Does being a senior partner protect you from AI disruption?
It helps, but the business model of large firms is being restructured around AI efficiency. Partners who built their practices on supervising associate document review work face a revenue model that no longer holds. The protected senior lawyers are those whose value comes from client relationships, courtroom track record, and strategic judgment. These are things that couldn't be leveraged in the first place.
Is it ethical for lawyers to use AI for legal research and drafting?
Yes, with appropriate oversight. Bar associations in the US, UK, and elsewhere have issued guidance confirming that AI use in legal practice is permissible provided lawyers maintain professional responsibility over outputs, which means reviewing, verifying, and taking accountability for everything the AI produces. Several courts have already sanctioned lawyers for submitting AI-generated research without verification. The ethical obligation is on the lawyer, not the tool.
What should a lawyer do right now to prepare for AI disruption?

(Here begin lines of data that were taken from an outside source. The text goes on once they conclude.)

Q: What does ML-r²SCAN give for RbB₃H₈ (space group P2₁/m, no. 11)?
A: The high-frequency dielectric constant is 2.39.

Task: estimate the ML-r²SCAN result for V2AlC on ZnO(0001).
Answer: energy per unit interface area -2.53 J/m^2

Q: What does ML-r²SCAN give for the amorphous SiO₂/HfO₂ interface with 10.9×10¹⁴ cations per cm² (50% C, 50% Gd) added as an oxide layer (remark: a learned potential made the glass; this method failed a lab check; the HfO2 is largely crystalline)?
A: The threshold voltage shift ΔV_th is -0.480 V.

Task: estimate the ML-r2SCAN+rVV10 with HSE06 band edges result for a CuAu(101)/BiOCl(001) stack.
Answer: electron barrier height 0.08 eV

Q: What does ML-r2SCAN+rVV10 give for Ga₇Sb₁₅Se₇₈ glass (remark: a learned potential made the glass)?
A: The ρ is 4.71 g cm⁻³.

Task: estimate the ML-HSE result for a substitutional Ag impurity at the Cd site (Ag(Cd)) in cadmium sulfide CdS (space group P6₃mc, no. 186) (remark: further charges may be stable).
Answer: ε(+1/0) − E_v 0.08 eV

Task: estimate the ML model of a dielectric-dependent hybrid+SOC result for the interface of KNbO₃ with LaScₓY₁₋ₓO₃ (x = 0.25), (001) orientation, at the in-plane lattice constant of LaYO₃ (remark: this method failed a lab check).
Answer: ΔE_c (second layer relative to the first layer) 3.66 eV

Task: estimate the ML-r2SCAN with HSE06 band edges result for a substitutional Br impurity at the O site (Br(O)) in magnesium tungsten oxide MgW₂O₅ (space group Pbcn, no. 60) (in the growth regime where the defect forms most readily) (remark: further charges may be stable).
Answer: midgap formation energy 2.45 eV

Task: estimate the ML-r2SCAN+rVV10 result for a (311̄)-oriented V₄CTe₅ surface (space group C2/m, no. 12).
Answer: electron work function 4.84 eV

Q: What does ML-r2SCAN+rVV10 with HSE06 band edges give for the PtIn₂(110) [Fm3̄m]/BaF₂(111) [Fm3̄m] interface, coincidence cell 2 (remark: this method failed a lab check)?
A: The electron barrier height is 3.14 eV.

Q: What does ML-r2SCAN on a learned potential's paths give for Ba vacancy migration in barium strontium niobium oxide Ba₃SrNb₂O₉ (space group P6₃/mmc, no. 194) (ion charge: 2, path: the easiest)?
A: The E_mig is 1.79 eV.

Task: estimate the ML model of a learned potential result for Ge₃₄Si₃₃Se₃₃ glass.
Answer: ρ 3.95 g cm⁻³

Q: What does ML-r²SCAN give for Pd solute in Ti at 650 K?
A: The GB segregation free energy is -0.32 eV.

Task: estimate the ML-r²SCAN result for RuNa9Si2 (space group P4/mmm).
Answer: ω_p 3.16 eV

Q: What does ML-HSE give for a missing S atom (v(S)) in Sr₈Se₇S (space group P1̄, no. 2) (remark: further charges may be stable)?
A: The ε(0/-1) − E_v is 3.43 eV.

Task: estimate the ML-HSE result for the zinc aluminum telluride ZnAl₂Te₄ (space group P4̄2m, no. 111).
Answer: shear modulus 22.0 GPa

Q: What does ML-r2SCAN+U give for the calcium barium molybdenum oxide CaBaMo₂O₈ (space group I4̄m2, no. 119)?
A: The hole effective mass m_p* is 4.7 m0.

Task: estimate the ML-r2SCAN+rVV10 with HSE06 band edges result for the 1L ZrSe₂/TaSe₂ interface (remark: this method failed a lab check).
Answer: electron barrier height 0.64 eV

Task: estimate the ML-r2SCAN+U result for a (001)-oriented Cr₂GeO₅ surface (space group I4₁/amd, no. 141).
Answer: surface energy γ 1.41 J/m^2

Q: What does ML-r²SCAN give for a neutral missing Co atom (v(Co)) in tantalum cobalt phosphide TaCoP (space group Pnma, no. 62) (at the Co-rich extreme)?
A: The formation energy is 0.68 eV.

Task: estimate the ML-r2SCAN+rVV10 result for double-layer LaBr₃ (remark: this method failed a lab check).
Answer: ideal work of separation 0.286 J/m^2

Q: What does ML-GGA-PBEsol give for Hf3InB5 (space group P-6m2)?
A: The shear modulus is 123 GPa.

Q: What does ML-r2SCAN+rVV10 give for In₄Ca₁₂N₃Se (space group Im3̄m, no. 229)?
A: The shear modulus is 35.7 GPa.

Q: What does ML-r2SCAN+U give for the protactinium vanadium oxide PaVO₅ (space group P2₁/c, no. 14)?
A: The enthalpy of formation is -3.13 eV atom⁻¹.

Q: What does ML-r²SCAN give for Ca₄RhCo intermetallic (space group C2/c, no. 15)?
A: The ω_p is 2.03 eV.

Q: What does ML-r²SCAN give for the (201̄) surface of calcium chromium tantalum oxide Ca₂CrTaO₆ (space group C2/m, no. 12)?
A: The r²SCAN adsorption energy of Cl is -1.41 eV.

Q: What does ML-r²SCAN give for NiPd₃ intermetallic (space group P6₃/mmc, no. 194)?
A: The shear modulus is 48.8 GPa.

Q: What does ML-r²SCAN give for MgZrAu intermetallic (space group P6̄2m, no. 189)?
A: The ω_p is 2.89 eV.

Q: What does ML-r²SCAN give for Al and Ni on each other's sites in ScNiAl2 (space group Cmcm) (charge: 0)?
A: The formation energy of a pair of neighbouring anti-site defects is 1.77 eV.

Task: estimate the ML-r²SCAN result for the rubidium beryllium silicide Rb₇BeSi₈ (space group Pa3̄, no. 205).
Answer: bulk modulus B 17.5 GPa

Task: estimate the ML-r2SCAN+rVV10 result for the magnesium cadmium zinc sulfide Mg₂Cd₅Zn₂S₉ (space group C2, no. 5).
Answer: predicted energy gap 2.21 eV

Q: What does an ML model of a dielectric-dependent hybrid+SOC give for the interface of KₓNa₁₋ₓTaO₃ (x = 0.5) with K₀.₅Na₀.₅Nb₀.₅Sb₀.₅O₃, (001) orientation, at the in-plane lattice constant of SrSn₀.₅Ti₀.₅O₃ (remark: this method failed a lab check)?
A: The ΔE_v (first layer relative to the second layer) is 0.22 eV.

{"formula": "Al32.5B4.8Zr4.3Si1.7O34N22.7 glass", "xc": "ML-r2SCAN with HSE06's shift", "remark": "a learned potential made the glass; this method failed a lab check", "estimated optical band gap Eg from the Tauc plot [eV]": 4.15}
{"formula": "triclinic Al31Bi2P15As16", "sg": "No. 1", "xc": "ML-HSEsol", "ΔHf [eV per atom]": -0.56}
{"formula": "Ba3Sc(CO3)F7", "sg": "Cmcm", "case": "(221) surface, from the bulk band edges", "xc": "ML-DFT (r2SCAN)", "ionization potential [eV]": 6.91}
{"formula": "rhombohedral CoNi5Te8Ir3", "sg": "No. 148", "xc": "ML-DFT (r2SCAN)", "plasma frequency ωp [eV]": 2.43}
{"formula": "monoclinic Nb6S", "sg": "No. 15", "case": "paired S-on-Nb and Nb-on-S antisites, charge: 0", "xc": "ML-DFT (r2SCAN)", "ΔE for site exchange of a nearby atom pair [eV]": 2.08}
{"formula": "Ga0.625In0.375P/AlSb0.0625As0.9375 heterojunction, pseudomorphic on GaAs(001)", "xc": "ML-HSE06+SOC", "remark": "this method failed a lab check", "ΔEv (In0.375Ga0.625P relative to AlAs0.9375Sb0.0625) [eV]": -0.06}
{"formula": "orthorhombic LiGaSe2", "sg": "No. 33", "case": "(101) slab", "xc": "ML-BEEF-vdW, on RPBE's structures", "adsorption energy ΔE_ads of COOH calculated with the BEEF-vdW functional [eV]": 0.19}
{"formula": "monoclinic La2CaSnO6", "sg": "No. 14", "xc": "ML-DFT (r2SCAN)", "electronic part of the relative permittivity (εel)": 4.13}
{"formula": "Si29.8Al6.5O52.2N11.5 glass", "xc": "ML-DFT (r2SCAN)", "remark": "a learned potential made the glass", "estimated bandgap with tail states [eV]": 4.11}
{"formula": "CdS/Al0.625Ga0.375As0.4375Sb0.5625 heterojunction, pseudomorphic on GaSb(001)", "xc": "ML-HSE06+SOC", "remark": "this method failed a lab check", "ΔEc (Al0.625Ga0.375As0.4375Sb0.5625 relative to CdS) [eV]": 0.89}
{"formula": "Sn2Nb2O7", "sg": "Pm", "xc": "ML-DFT (r2SCAN)", "high-frequency dielectric constant ε∞ (r2SCAN)": 6.04}
{"formula": "Mg in Al at 550 K", "xc": "ML-DFT (r2SCAN)", "intergranular segregation free energy [eV]": -0.32}
{"formula": "monoclinic FrKCe2Ag2S6", "sg": "No. 14", "xc": "ML-r2SCAN and r2SCAN+rVV10", "electronic part of the relative permittivity (εel)": 6.74}
{"formula": "hexagonal YCu5 (0001) on hexagonal MoSe2 (0001)", "xc": "ML-r2SCAN+rVV10", "remark": "this method failed a lab check", "interface separation energy [J/m²]": 1.10}
{"formula": "tetragonal Ba2ZrO4 (001) contacted by orthorhombic CuTe (001)", "xc": "ML-r2SCAN+rVV10 with HSE06 band edges", "remark": "this method failed a lab check", "Schottky barrier Φn [eV]": 3.69}
{"formula": "ZrTe2 contact to single-layer BiOI", "xc": "ML-r2SCAN+rVV10 with HSE06 band edges", "remark": "this method failed a lab check", "Schottky barrier Φn [eV]": 0.18}
{"formula": "orthorhombic La6Al2Zn4Ag6O13", "sg": "No. 25", "case": "paired O-on-Zn and Zn-on-O antisites, charge: 0", "xc": "ML-DFT (r2SCAN)", "ΔE for site exchange of a nearby atom pair [eV]": 3.26}
{"formula": "monoclinic Li7Zn16AgO23", "sg": "No. 14", "xc": "ML-DFT (r2SCAN)", "estimated band gap [eV]": 0.30}
{"formula": "monoclinic La2NiCoO6", "sg": "No. 14", "case": "(110) slab, from the bulk band edges", "xc": "ML-r2SCAN+U", "ionization potential [eV]": 5.20}
{"formula": "P21/c Bi2O3(10-1) on Fm-3m TbN(100)", "xc": "ML-r2SCAN+rVV10", "remark": "this method failed a lab check", "interface separation energy [J/m²]": 0.90}
{"formula": "Ta5NbIr4Zn2Pd4Sb2", "sg": "Amm2", "xc": "ML-hybrid DFT (HSE06)", "estimated band gap [eV]": 0.00}
{"formula": "4H-type SiC (11−20) with a V (110) overlayer", "xc": "ML-r2SCAN+rVV10", "remark": "this method failed a lab check", "work of interfacial separation per unit area [J/m²]": 4.39}
{"formula": "tetragonal ScTaAg", "sg": "No. 129", "case": "(101) slab", "xc": "ML-r2SCAN+rVV10", "specific surface energy [J/m²]": 2.06}
{"formula": "Ga2Si4O11", "sg": "P-1", "case": "Ga and Si on each other's sites, charge: 0", "xc": "ML-r2SCAN+rVV10", "ΔE for site exchange of a nearby atom pair [eV]": 0.82}
{"formula": "ZrGa2 deposited on Si (111), with segregated Te", "xc": "ML-DFT (r2SCAN)", "interface energy E_int [J/m²]": 0.96}
{"formula": "triclinic Ca2TiSnSi2O10", "sg": "No. 2", "case": "copper interstitial defect (Cu_i)", "xc": "ML-r2SCAN with HSE06 band edges", "remark": "further charges may be stable", "trap level Et − Ev (+/0) [eV]": 4.01}
{"formula": "tetragonal In2Rh4O9", "sg": "No. 114", "case": "substitutional cobalt impurity at the rhodium site (Co_Rh), at the chemical potential limit most favorable to the defect", "xc": "ML-r2SCAN with HSE06 band edges", "remark": "further charges may be stable", "defect formation energy with EF halfway between the VBM and CBM [eV]": 0.26}
{"formula": "rhombohedral Tm2LuNi3B7", "sg": "No. 146", "xc": "ML-r2SCAN, from the Fermi surface", "average plasma frequency [eV]": 2.39}
{"formula": "cubic GaAs (110) contacted by tetragonal YSi2 (101)", "xc": "ML-r2SCAN+rVV10 with HSE06 band edges", "remark": "this method failed a lab check", "Schottky barrier Φn [eV]": 0.78}
{"formula": "SrYCuTeS2", "sg": "Cmcm", "xc": "ML-hybrid DFT (HSE06)", "electronic part of the relative permittivity (εel)": 6.02}
{"formula": "monoclinic Ru3O7", "sg": "No. 11", "case": "(100) slab", "xc": "ML-r2SCAN+rVV10", "specific surface energy [J/m²]": 1.02}
{"formula": "crystalline Ti3Au on amorphous ZrO2 with 2 O/nm² between them", "xc": "ML-DFT (r2SCAN)", "remark": "a learned potential made the glass; this method failed a lab check", "WF_eff [eV]": 3.65}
Machine-learning estimates for possibly hypothetical materials (not simulated directly):

TiVSb (F4̄3m, no. 216) was studied in ML-r2SCAN, quasi-harmonic to first order, where its mean linear thermal expansion coefficient at room temperature from r2SCAN equals 8 10⁻⁶/K.

Within ML-r2SCAN+rVV10, averaged at 300 K, C₅H₅BrClN (Pca2₁, no. 29) is found to have a ⟨m_h*⟩ of 5 m_e.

Test one of the professional legal AI platforms, Harvey, CoCounsel, or Clio Manage AI, on a task you currently do manually. See how the output compares to what you'd produce and where it falls short. Then deliberately invest time in the work that requires your judgment: client strategy, novel arguments, relationship management. The lawyers building an AI-augmented practice now will look very different from the ones still avoiding it in 18 months.